The new ruling meets the standards laid out in First Lady Michelle Obama's 2010 Healthy Hunger-Free Kids Act (HHFKA). The Act created standards that included serving more fruits, vegetables, and whole grains.

Smart Snacks in School is built on the foundation of the HHFKA and is approved by the First Lady. The CDC advises that childhood obesity has more than doubled in the past 30 years, and adolescent obesity has more than quadrupled. Almost 18% of young people from ages 6 to 11 in the US were found to be obese in 2012.

Snacks must be low in calories, low in sodium, and low in fat and sugar, according to the new guidelines. Emphasis on "whole grain-rich" or foods made up of mostly vegetables or fruits will be required. The USDA is recommending that schools serve only water, low-fat milk, milk alternatives, or 100% vegetable or fruit juice, write Serena Wilson and Stephanie Ebbs for ABC News.

Ninety-eight percent of schools across the country are already abiding by these standards. The USDA says it will continue to educate parents, staff, and communities about making healthier nutritional food choices.

In 2010, First Lady Michelle Obama also began the "Let's Move" campaign to get kids up and moving and to fight against obesity among youngsters.

Agriculture Secretary Tom Vilsack stated:

"Children's ability to learn in the classroom and reach their fullest potential depends on what we do right now to ensure their health. The actions we are announcing today continue the Administration's unprecedented commitment to building a healthier next generation and institutionalize the positive changes schools across the country have already made."

PA Media Group's Paul Vigna reports that one study found that 70% of elementary and middle school-age pupils see advertisements for unhealthy foods during the school day, and recent research shows that after kids see these ads for junk food, they eat a higher volume of unhealthy foods.
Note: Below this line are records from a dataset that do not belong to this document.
3R-AlCuO2 (under biaxial strain of +2.4% in the (0001) plane, other dimensions fixed) was studied in PET-OMAD-S (machine-learned potential), where its E_strain equals 12.53 meV atom⁻¹ and its half-trace of the in-plane stress tensor (compression negative) equals 8.002 GPa.
monoclinic Bi4AuSn4Cu (C2, monoclinic) (+0.8% (001) biaxial strain) was studied in SevenNet-0 (machine-learned potential), where its E_strain equals 0.544 meV atom⁻¹ and its half-trace of the in-plane stress tensor (compression negative) equals 0.387 GPa.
DFT results

optB88-vdW gives Au2AgSn2 (P-3m1) (with the lattice vectors of Pd2AgSn2) (remark: doubtful) a D(E) averaged from about 0.2 eV below to about 0.2 eV above EF of 0.334 states/eV per atom.

r²SCAN-L predicts that Ba2RuRhGe2 (P-4m2) has a D(E) averaged from about 0.2 eV below to about 0.2 eV above EF of 0.576 states/eV per atom.

r2SCAN predicts that NiZnGa (Imma) has a D(E) averaged from about 0.2 eV below to about 0.2 eV above EF of 0.339 states/eV per atom.

HSE06+D3(BJ) gives La2IrNi (R3m) a D(E) averaged from about 0.2 eV below to about 0.2 eV above EF of 0.725 states/eV per atom.

HSE06 predicts that ZnLa3O (Pm-3m) (remark: doubtful) has a D(E) averaged from about 0.2 eV below to about 0.2 eV above EF of 0.554 states/eV per atom.

HISS predicts that TiMoGe4 (Cmmm) has a D(E) averaged from about 0.2 eV below to about 0.2 eV above EF of 0.303 states/eV per atom.

PBEsol predicts that BaAg2GaS4 (I-42m) has a D(E) averaged from about 0.2 eV below to about 0.2 eV above EF of 0.371 states/eV per atom.

r²SCAN+SOC gives YNiAuZn (R3m) (+2.25% biaxial strain in the (0001) plane) a D(E) averaged from about 0.2 eV below to about 0.2 eV above EF of 0.539 states/eV per atom, a Fermi velocity averaged over the Fermi surface of 5.372 10⁵ m/s, a strain energy per atom of 9.017 meV per atom and an average in-plane stress (tensile positive) of 3.456 GPa.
1. tetragonal KBeAlAs$_2$ (space group I-4m2, no. 119): HSE06 hybrid DFT computed minimum direct band gap 1.88 eV
2. Pd2Se2S (space group Pmmn): HSE06 hybrid DFT computed minimum direct band gap 0.95 eV
3. tetragonal CdP$_2$ (space group I4$_1$22, no. 98): HSE06 hybrid DFT computed minimum direct band gap 2.16 eV [observed: CdP2 (P43212): band gap 2.02 eV (single crystal, 293 K)]
4. orthorhombic AlSb (space group Pnnm, no. 58): r²SCAN+rVV10 computed minimum direct band gap 0.54 eV [observed: AlSb (F-43m): smallest direct gap 2.22 eV (300 K, optical)]
5. cubic Mg$_3$FeO$_4$ (space group Pm-3m, no. 221): r²SCAN+U computed minimum direct band gap 2.86 eV
6. RuAsSe (space group P-1): HSE06 hybrid DFT computed minimum direct band gap 1.83 eV
7. wolframite InTaO$_4$ (space group P2/c, no. 13): HSE06 hybrid DFT computed minimum direct band gap 5.50 eV
8. chalcopyrite ZnGeAs$_2$: HSE06 hybrid DFT computed minimum direct band gap 1.02 eV [observed: band gap 1.16 eV (chalcopyrite)]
Calculated properties

We ran BLYP on NiCu in P-6m2 (remark: doubtful) and found that its electronic density of states near the Fermi level (within about 0.2 eV) is 0.828 states/eV per atom, its near-E_F spin polarization is -20.54 % and its maximum site-projected spin moment is 0.157 μ_B.
When titanium monosilicide (TiSi) in No. 65 (uniaxial [100] strain of +2%, laterally clamped) is calculated with DFT (PBE), the mean nearest-neighbour distance is 2.667 Å, the minimum distance from Ti to its nearest neighbors is 2.667 Å and the maximum first-shell Ti–neighbour separation r_max is 2.832 Å.
When ZrMoC2 in No. 123 ((001) plane strained biaxially by -1.5%) is calculated with DFT-LDA, the electronic density of states near the Fermi level (within about 0.2 eV) is 0.424 states/eV per atom and the mean Fermi velocity ⟨v_F⟩ is 6.218 10⁵ m/s.
We ran r2SCAN meta-GGA on CaZrPd4P4 in C2/m (+1% biaxial strain in the (100) plane, other dimensions held) and found that its electronic density of states near the Fermi level (within about 0.2 eV) is 0.313 states/eV per atom, its strain energy is 2.724 meV per atom and its average in-plane stress (tensile positive) is 2.716 GPa.
When Sm4MnCd in F-43m is calculated with DFT (PBE), the cell length a is 13.88 Å.
We ran DFT (PBEsol) on AgMoO3 in Pm-3m and found that its mass per unit volume is 7.181 g/cm^3, its mean nearest-neighbour distance is 2.099 Å, its cell length a is 3.876 Å and its avg. NN distance at the Mo site (6 neighbors) is 1.938 Å.
When silver niobate (AgNbO3) in No. 227 is calculated with HSE06 hybrid DFT, the calculated E_gap is 2.41 eV. When AgNbO3 (phase not stated) is measured, the band gap is 2.8 eV (approximate).
We ran DFT (PBE) on WVSi2 in No. 25 and found that its electronic density of states near the Fermi level (within about 0.2 eV) is 0.634 states/eV per atom.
Computed values

* Zr2V2C3Si in Imm2: HSE N(E) within ~0.2 eV of EF 0.327 states/eV per atom
* Al6AsP2Sb3 in C2/m: HSE computed Eg 0.00 eV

The four changes included in the new rules make up a slate of changes to the HHFKA based on public input and lessons learned during the implementation of the original Act. Only foods that meet the Smart Snacks standards may be sold or advertised on campuses.

The administrative processes that allow all students in schools with high poverty rates to be given lunches and breakfasts at no cost will also be streamlined. The rule updates and tightens the administrative review process that state agencies use to monitor federally-funded school meal programs. Ninety-five percent of the offices nationwide are already implementing the new review process.